Thus, local elected officials have already jumped on the bandwagon, urging residents to fill out the Census forms they receive.
Statewide, according to Governor David Paterson, more than 202,000 people were not counted in the 2000 Census.With as much as $400 billion in federal funding allocated based on Census data, “We can and must do better,” he contended. To that end, he said, the state has established the Census Complete Count Campaign.
Local elected officials expressed concern that the maximum number of people in their districts be counted.

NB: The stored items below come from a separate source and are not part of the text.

Simulation summary

VNbS4, sheet, +2% uniaxial strain along a shortest lattice vector by PBE => a 3.348 Å, b-axis length 5.626 Å, average distance from each atom to its closest neighbor 2.413 Å, vertical height h between the lowest and highest atoms 3.087 Å, smallest first-neighbour distance of sulfur 2.397 Å, longest center-to-vertex distance in the S coordination polyhedron 2.475 Å
Pb₂ScTaO₆ (lead scandium tantalate) [P4/mmm], on the lattice of Ba2ScTaO6 by LDA => computed lowest direct bandgap 1.998 eV
TiCaBaO₄ [I4mm], +0.8% biaxial strain in the (100) plane by rigid-ion Morse (force field) => energy difference ΔE with respect to the unstrained lattice 0.969 meV atom⁻¹, mean biaxial stress (tension positive) 1.369 GPa
Sc2GaAl2N5 [R-3m] by PBEsol => incompressibility 231 GPa
ScTe (scandium monotelluride) [P6₃/mmc] by revTPSS => computed band gap 0.0 eV
Zr₃HfO₈ [C222] by PBEsol => computed band gap 3.9 eV
InY₃N₄ [R3̄m], -0.8% uniaxial strain along [0001] by r²SCAN => mean atomic volume 14 Å³/atom
Nb₄S₃Se₅ [P3m1], +3% biaxial strain in the (0001) plane, other dimensions held by r²SCAN (remark: doubtful: the average over energy may be far from the value at the Fermi level itself, and can even change the other way) => near-Fermi-level density of states (DOS, window half-width ≈ 0.4 eV) 0.715 states/eV per atom
InF₃ (indium(III) fluoride) [R3̄c] by HSE06@PBE => computed band gap 6.4 eV; vs observed: band gap 8.2 eV
ZnCd₅S₃Se₃ [P3m1], -1% biaxial strain in the (0001) plane by LDA => mean atomic volume 24 Å³/atom
ZnPtSeTe [P4/mmm], -2.4% uniaxial strain along [110] by PBEsol => near-Fermi-level density of states (DOS, window half-width ≈ 0.2 eV) 0.327 states/eV per atom, Fermi-surface average of vF 9.878 10⁵ m/s, stress along the uniaxial loading direction (positive for tension) -5.566 GPa
ZnPb₂F₆ [I4/mmm] by rVV10 => mean atomic volume 14 Å³/atom
BiBaLi [P6̄2m], +1% uniaxial strain along [0001] by PBE => strain averaged over the two transverse directions -0.319 %
SnZrS₂Se₂, sheet by LDA => ΔHf -0.8 eV/atom
TaMo5N6 [Cm] by r²SCAN (remark: doubtful: it includes the strain energy of another functional's geometry) => ΔHf -0.6 eV/atom
Al₃Sc₂BN₆ [P3m1] by PBE => mean atomic volume 11 Å³/atom
Ir₂GeSi [Pmn2₁] by SevenNet-l3i5 (machine-learned potential) => incompressibility 172 GPa
AlGaAsSb [P3m1], +1.6% uniaxial strain along [0001], other dimensions held by PET-OMAD-S (machine-learned potential) (remark: without LO-TO splitting) => highest phonon wavenumber at q = 0 (without LO–TO splitting) 314 cm⁻¹
AlBiTiScO₆ [R3], +1.6% biaxial strain in the (0001) plane by LDA => magnetic moment per atom 0.0 μB/atom
Ru₂LaRbO₆ [P4/mmm] by MACE-MPA-0 (machine-learned potential) (remark: without LO-TO splitting) => highest phonon wavenumber at q = 0 (without LO–TO splitting) 640 cm⁻¹
wurtzite boron phosphide by LDA => computed band gap 1.0 eV; vs observed: BP (sphalerite): band gap 2.1 eV (298 K, approximate)
ZnBa₂TeO₆ [Fm3̄m] by HSE06 => computed band gap 2.0 eV; vs observed: ZnBa2TeO6 (12-layer polytype, R-3m): band gap 3.52 eV (powder, UV-visible absorption)
ZnSiH₆ [Imma] by PET-OMat-S (machine-learned potential) => incompressibility 25 GPa
SnTiBa₂O₆ [Fm3̄m], at 9 GPa by r²SCAN => computed lowest direct bandgap 3.699 eV
BiNbLi₂S₆ [R3̄] by MACE-MPA-0 (machine-learned potential) (remark: doubtful: it relaxed to a cell whose proportions differ from the given one's by over 8%) => mean atomic volume 21 Å³/atom
W₂S₃Se [P3m1] by r2SCAN+rVV10 (remark: doubtful: it includes the strain energy of another functional's geometry) => ΔHf -0.9 eV/atom
MoNbHf₂N₄ [P3m1], -0.8% biaxial strain in the (0001) plane by PBE => strain perpendicular to the (0001) plane 0.474 %
TaTiRu3Co3 [P4mm], -3% biaxial strain in the (001) plane by LDA => near-Fermi-level density of states (DOS, window half-width ≈ 0.2 eV) 1.176 states/eV per atom
FeNiB [Ima2], +2.4% uniaxial strain along [010], other dimensions held by LDA => magnetic moment per atom 0.8 μB/atom
AuCoSb₄ [C2/m], on the lattice of CoAuBi4 by vdW-DF2 => near-Fermi-level density of states (DOS, window half-width ≈ 0.2 eV) 0.779 states/eV per atom
LuIn3 [Pm-3m], on the lattice of LaIn3 by MACE-MPA-0 (machine-learned potential) => longitudinal sound velocity vl (polycrystalline) 2.437 km s⁻¹, shear sound speed (polycrystalline) 1.450 km s⁻¹, ΘD (elastic) 158.3 K; vs observed: unstrained LuIn3 (AuCu3 type, Pm-3m): Debye temperature 151 K (single crystal, Bloch-Grüneisen fit to resistivity)
Ba2YMn3O8 [P4/mmm] by PBE+U => ΔHf -2.7 eV/atom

Brooklyn Representative Yvette Clarke noted that fewer than 35 percent of the residents of the 11th Congressional District, which she represents, responded to the Census in 2000. “An accurate count of all ethnic communities will highlight their purchasing power and economic impact both in the U.S. and global markets, particularly communities that represent a large part of the African Diaspora,” she emphasized.
Representative Nydia Velazquez agreed. “With the 2010 Census, we must put an end to the historical undercount of Hispanic and other minority communities,” Velazquez contended. “A fair and equal count in 2010 will ensure New York’s diverse communities receive vital resources for schools, health care, job training and infrastructure.”
April 1, 2010 is National Census Day. Prior to that, in March, the United States Postal Service will deliver questionnaires to households. Census forms will also be available in March and April at a variety of public locations, for those households that did not receive one. Follow-up will be conducted through August, 2010, to make sure that as many people are counted as possible.
A key fact is that personal information collected through the Census is not shared with other governmental entities, emphasized State Senator John Sampson.
“We want to remind our neighbors their privacy will be protected,” he stressed.“It doesn’t matter if you are not a citizen, or if you have someone living with you the landlord doesn’t know about; the Census is prevented by law from sharing that information.”